A counsellor does not start with having a specific goal in counselling. They do not have an interest in the outcome of the counselling. If the client comes with the idea of wanting to break from the marriage, the counsellor does not have a fixed idea that they should at any cost not allow the marriage to break and neither do they have the idea that divorce is good. A counsellor does not think one is better than the other. A counsellor role is to help the client make whatever decision they want to make with full awareness of the consequences and not make a decision when their emotions are hijacked. At the end of the sessions, if the client wants to continue to work on the marriage, the counsellor helps with that. If they want to break the marriage and live independently, the counsellor helps with that. The counsellor does not favour one decision over another.
The reason why as counsellors we cannot counsel our spouse, children or other family members is that the decision they want to take may affect us and we may directly or indirectly influence that decision through our counselling. When we try to influence that decision because it serves our purpose better, we are not doing counselling but advising them to take a decision that we will be comfortable with. We have a role to play as a spouse, a parent, a child, a sibling, a friend etc. We all need to play that role. That role will clash against the role of a counsellor.
If my spouse comes and says she wants to quit her job, I may not be able to view that dispassionately as her decision may affect me. I might think of the financial situation if she quits working and advice her accordingly. This may not count as counselling as I am pushing her towards a decision that suits me.

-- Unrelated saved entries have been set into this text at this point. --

{"formula": "TbNiGe2", "sg": "Cmcm, #63", "xc": "DFT (r2SCAN)", "remark": "metallic, and in good metals electrons carry most of the heat", "electronic thermal conductivity from the Wiedemann–Franz law at room temperature [W/m·K]": 29, "Pugh ratio (K/G)": 2.36, "P-wave velocity VP [km s⁻¹]": 4.51, "transverse elastic wave velocity vt [km s⁻¹]": 2.34, "Debye sound velocity vD [km s⁻¹]": 2.62, "Debye temperature [K]": 300, "minimal lattice thermal conductivity (k_min) [W/m·K]": 0.76}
Calculated properties

compound & symmetry & functional & result \\
\hline
tetragonal Mn2V3 & P4/mmm & r²SCAN & CIELAB lightness 76; CIELAB a* (+ red, − green) 0.00; colour coordinate b* 0.00; colour coordinate C* (CIELAB) 0.00 \\
Sr3Pt2Sn3 & C2/m & r²SCAN & resistivity–mean free path product along the worst axis 36.6 ×10⁻¹⁶ Ω m² \\
rhombohedral Cl8Cs5K3 & R-3m & r2SCAN+rVV10 & mean Bader atomic volume of cesium 39.0 Å^3; mean Bader atomic volume of potassium 22.7 Å^3; mean Bader atomic volume of chlorine 39.7 Å^3 \\
monoclinic AgBi2NbO6 & P21/c & r²SCAN & density-of-states mass of conduction electrons 0.54 mₑ; electron effective density of states (Nc) at 300 K 1e+19 cm⁻³; energy difference between the first and second conduction bands 0.53 eV; hole mass 1.2 mₑ; effective hole mass for density of states calculations 1.9 mₑ; valence band effective density of states N_v at 300 K 6.4e+19 cm⁻³ \\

Calculated properties

Formula & Space group & Case & Theory & Remark & Result \\
\hline
rhombohedral AcCsS$_2$(11$\bar{2}$0) slab & R$\bar{3}$m & 6.6 Å film & HSE06 & - & ionization energy 4.25 eV \\
rhombohedral Hf$_5$N$_8$Sc$_3$ & R$\bar{3}$m & - & HSE06 & - & density of states within about 0.4 eV of the Fermi level 0.214 states/eV per atom \\
monoclinic HfNbNiSi$_2$ & C2/m & Mn-on-Ni substitution (Mn$_{Ni}$), 1 in 6 & r2SCAN+SOC & - & density of states within about 0.4 eV of the Fermi level 0.485 states/eV per atom \\
NbTi3O8 & Cm & - & r²SCAN & - & density of states within about 0.4 eV of the Fermi level 0.525 states/eV per atom \\
Cd3Se2S & F222 & - & PET-OMat-S (machine-learned potential) & - & shear modulus (Hill average) 15.94 GPa; Young's modulus (Hill average) 42.97 GPa; Poisson's ratio (Hill average) 0.348; longitudinal speed of sound in a polycrystal 3.658 km/s; transverse speed of sound in a polycrystal 1.768 km/s; elastic Debye temperature 193.4 K \\
rhombohedral CdPb$_2$Se$_4$Sn(11$\bar{2}$0) slab & R3m & 4.2 Å film & LDA & doubtful: it includes the strain energy of another functional's geometry & surface energy 0.29 J/m2 \\
tetragonal B$_2$RuTi$_2$(100) slab & P4/mbm & 5.8 Å film & HSE06 & doubtful: it includes the strain energy of another functional's geometry & surface energy 3.91 J/m2 \\
CsCl-type ruthenium monosilicide & Pm$\bar{3}$m & In-on-Ru substitution (In$_{Ru}$), 1 in 16 & AM05 & doubtful: it includes the strain energy of another functional's geometry & substitution energy 5.13 eV \\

Counselling has to be done by an external person who has no particular interest in the outcome of the counselling process. They are okay if the client wants to stay or leave the job, be in the relationship or get out of it, study further or take a job. You can still counsel your spouse or family members on issues that do not affect you. But this does not prevent us from bringing the counselling attitude (listening fully, be non-judgmental, have empathy) to our close relationships. In fact, that attitude will deepen our close relationships.